Whatever vitality a waiver rule might have under the Miranda doctrine, other considerations require a contrary rule in the area of postarraignment and postindictment interrogation. After criminal action is begun, it is no longer a general inquiry into an unsolved crime but rather a form of pretrial discovery; it is no longer a suspect who is being interrogated but the accused; the interest in affording the police an opportunity to carry on investigatory interrogation for purposes of reaching a *29decision to charge and in what degree is diminished. In short, the defendant is the all but irrevocable target and the preparation for his trial has begun.

In permitting a theory of waiver of counsel by an uncounselled defendant held incommunicado to be imported into this stage of the proceedings, not only is the right to counsel debased or negated, but, perhaps even worse, the self-restraining and wise self-discipline of stare decisis is trod under by distinctions of gossamer thinness and transparency.

Putting aside jurisprudential principles, the practical effect is unfortunate. It seems elementary that in the protection of individuals (even in civil matters, let alone in criminal matters) waivers obtained in a pending action in the absence of counsel are, in truth, a denial of the right to counsel in that action. The denial is the more egregious where counsel is already retained or assigned, but the frustration of the right may be as grave if the waiver comes on the very eve of the inevitable retainer or assignment of counsel as is now the case in criminal actions. Lip service is paid to the right, to be sure, and counsel will be provided, but not until persons, already defendants in criminal actions, have first confessed under the most transparently manipulated ‘ ‘ voluntary ’ ’ waivers of 1 ‘ known rights. ’ ’ Surely, if Mr.
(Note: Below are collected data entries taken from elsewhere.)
DFT results

r2SCAN+rVV10 gives AgBr6CdNa2 (P1) a hole mass (at 8° from [11−1]) of 4.0 m_e, a hole mass (at 17° from [101]) of 7.2 m_e and a hole mass (at 21° from [1−10]) of 11 m_e.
First-principles data

Calculations on orthorhombic LiAgCu$_2$O$_2$ in Ibam with r2SCAN yield a heat of formation of -0.84 eV atom⁻¹.
Calculations on cubic Y$_2$CuTe$_4$ in Fd-3m with r²SCAN+rVV10 yield a heat of formation of -1.13 eV atom⁻¹.
Calculations on ULiRb2S4 in P2/m, #10 with r²SCAN+rVV10 yield a heat of formation of -1.57 eV atom⁻¹.
With r²SCAN+rVV10, we obtain for C18H16FNO in P21 a heat of formation of -0.07 eV atom⁻¹.
Experiment gives NaNbO3 (Pbcm) a formation enthalpy of -1315.9 kJ/mol (298 K). Calculations on tetragonal NaNbO3 in P4/mbm with r2SCAN yield a heat of formation of -2.73 eV atom⁻¹.
With r2SCAN, we obtain for K2NF7 in P-1 a heat of formation of -1.41 eV atom⁻¹.
Calculations on monoclinic LiPb$_2$BrCl$_4$ in C2/m with r²SCAN+rVV10 yield a heat of formation of -1.52 eV atom⁻¹.
Calculations on orthorhombic BaAgScTe$_2$Se in Cmcm with r²SCAN+rVV10 yield a heat of formation of -1.46 eV atom⁻¹.
Calculations on K2Sr2TeO6 in C2/m with r2SCAN yield a heat of formation of -2.12 eV atom⁻¹.
Calculations on monoclinic Y$_4$Cu$_2$Ga$_5$ in P2/m with r2SCAN yield a heat of formation of -0.49 eV atom⁻¹.
Calculations on tetragonal FePa$_4$O$_{10}$ in I4/m with r2SCAN yield a heat of formation of -3.51 eV atom⁻¹.
Calculations on orthorhombic Tm$_2$YbS$_4$ in Pnma with r2SCAN yield a heat of formation of -2.43 eV atom⁻¹.
Calculations on tetragonal PuSF in P4/nmm with r2SCAN yield a heat of formation of -3.07 eV atom⁻¹.
Calculations on monoclinic NbMoSe$_5$ in P2$_1$/m with r²SCAN+rVV10 yield a heat of formation of -0.72 eV atom⁻¹.
With r2SCAN, we obtain for Ba2Au6ZnSn in C2/m a heat of formation of -0.53 eV atom⁻¹.
Calculations on tetragonal ZrFeNiSi$_2$ in I-4m2 with r2SCAN yield a heat of formation of -0.68 eV atom⁻¹.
Formula, Space group, Case, Functional, Remark, Result
Bi substituting for Ta in amorphous TaN, -, average over sites, PBEsol on r2SCAN geometries, not checked against measurements; a learned potential made the glass; some hops end in hardly any well; only 1 site gave a value; sites were chosen for an easy hop of the host's atom, jump barrier into an adjacent tantalum vacancy 0.40 eV
the reaction CHC* → CH* + C* on Mo(110) precovered with 6.2 O per nm², -, 1.12 nm² cell, rev-vdW-DF2, -, "C···C distance in the TS, breaking bond 1.91 angstrom; imaginary frequency of the transition state (magnitude, rigid slab) 400 cm⁻¹; net QTAIM charge on the adsorbate in the transition state -1.66 e; ΔZPE‡ (forward) -0.08 eV"
clean Si(001)-2×1, -, "reaction Si3H8(g) → SiH(SiH3)2* + H* (dissociative adsorption) at neighbouring atoms of two dimers in one row (bare Ge and bare Ge), 2.36 nm² cell", rev-vdW-DF2//r2SCAN+rVV10, not checked against measurements, adsorption energy of the reactant before it reacts (negative values mean binding) -0.67 eV
cobalt diantimonide (CoSb₂), Pnnm, "r²SCAN meta-GGA geometry, axes labelled b, a, c from longest to shortest", r2SCAN + Boltzmann transport with a constant mean free path, this method missed its lab check; a component's sign depends on the scattering that is assumed; so anisotropic that a polycrystal's value can lie far from the mean, "ordinary Hall coefficient for B ∥ a and ωcτ ≪ 1 at 295 K (RH < 0 for electrons) 0.979 ×10⁻¹⁰ m³/C; 295 K ordinary Hall coeff. (low field, B along b, − for electrons, + for holes) 1.04 ×10⁻¹⁰ m³/C; low-field ordinary Hall coefficient RH at 295 K for B ∥ c 21.1 ×10⁻¹⁰ m³/C; ordinary RH at 295 K (low-field limit, directional average, negative if electron-like) 7.69 ×10⁻¹⁰ m³/C"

Simulation summary

According to r2SCAN, Zn4MnS5 (space group P3m1, #156) has an energy of formation of -1.00 eV/atom.

At the r2SCAN level, Ba2TeCl2 (space group P-3m1, #164) shows an energy of formation of -2.61 eV/atom.

According to r2SCAN, zircon-type ErCrO4 has an energy of formation of -2.87 eV/atom.

At the r2SCAN level, sodium ditungstate (space group Cmc21, #36) shows an energy of formation of -2.34 eV/atom. In experiments on Na2W2O7 (Cmce), the formation enthalpy is -574.8 kcal/mol (298 K).

According to r2SCAN, Ni3Cu13 (space group Amm2, #38) has an energy of formation of 0.03 eV/atom.

According to r2SCAN, Ni3CdGe2 (space group P6/mmm) has an energy of formation of -0.21 eV/atom.

At the r2SCAN level, V4AlSn (space group Cmmm, #65) shows an energy of formation of -0.20 eV/atom.

At the r2SCAN level, Y2HfO5 (space group Cmcm) shows an energy of formation of -3.82 eV/atom.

DFT results

AgCu₄CoSn₂ in Pmm2, (010)-plane biaxial strain: +2% / SevenNet-l3i5 (machine-learned potential) / strain energy E_s 4.646 meV/atom / average in-plane stress (tensile positive) 2.498 GPa
Cs₆O₂ClBr in Cmmm / CAM-B3LYP / computed band gap 4.67 eV
SnPtS4 in P2/m / SCAN / electron effective mass m* 0.54 m_e
Fe₂CrCSn in P4/mmm / PBEsol / polycrystalline longitudinal sound velocity 6.328 km/s / v_t (polycrystal) 3.597 km/s / elastic Debye temperature θ_D 529.2 K
Na2ZnSiSe4 in I-42m, on the lattice of Na2CdSiSe4 / r²SCAN / E_onset (α = 10 μm⁻¹) 2.970 eV / 589 nm reflectivity 18.23 % / index of refraction n for 589 nm light 2.486 / extinction coefficient at 589 nm 0.092 / index of refraction n for 193 nm light 2.199 / extinction coefficient at 193 nm 1.284
NaYIn₂I₆ in R3 / PET-OMat-S (machine-learned potential) / C44 5.16 GPa / Poisson's ratio from the Hill-averaged bulk and shear moduli 0.328 / polycrystalline longitudinal sound velocity 2.048 km/s / v_t (polycrystal) 1.035 km/s / elastic Debye temperature θ_D 97.38 K
CsKGe₂Sb₂ in P3m1 / PBEsol / extinction coefficient at 193 nm 1.808
SrGa2P2 in P63/mmc / PET-OMAD-S+D3(BJ) (machine-learned potential) / lowest zone-center optical phonon frequency (negative if imaginary) 54.40 1/cm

* reactant complex of the gas-phase protolysis Ni(tmeda)Cl2 + CH3OH → Ni(tmeda)(CH3O)Cl + HCl, triplet; tmeda: tetramethylethylenediamine: ωB97X-D3(BJ) H-Cl distance (bond that the reaction forms) 2.25 Å, H-Cl Mayer bond order (bond that the reaction forms) 0.10
* the transition state of the gas-phase protolysis WCl5 + HI → WCl4I + HCl, doublet path: ωB97X-D3(BJ) H-Cl distance (forming bond) 1.68 Å, H-Cl Mayer bond order (forming bond) 0.33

Justice Jackson was right that no lawyer worth his salt would advise a suspect to talk without counsel present,* no lawyer would permit his client in a criminal action to confess in the lawyer’s absence.

It is difficult to perceive what public policy is served by such mercurial shifts in the interpretation of constitutional principles, or what benefit there is to the protection of the public or the individuals of which it is composed. Even legislative policy is more stable than that. Stable rules of law protect all even if at different times they would seem to deny ‘ ‘ rights ’ ’ to defendants or “ protection” to the public.

Accordingly, I dissent and vote to reverse the judgment of conviction and to order a new trial on the ground that the confession obtained after indictment was not admissible because obtained in a pending criminal action in the absence of counsel and without counsel’s consent.

*30Judges Soileppi, Jasen and Gibson concur with Judge Bergan ; Judge Breitel dissents and votes to reverse in a separate opinion in which Chief Judge Fuld and Judge Burke concur.

Judgment affirmed.

See, also, to similar effect: People v. Ressler (17 N Y 2d 174, 178); People v. Failla, (14 N Y 2d 178, 180-182), a particularly spirited defense of the right to counsel, but compare concurring opinion as to waiver at page 183.

Watts v. Indiana (338 U. S. 49, 59).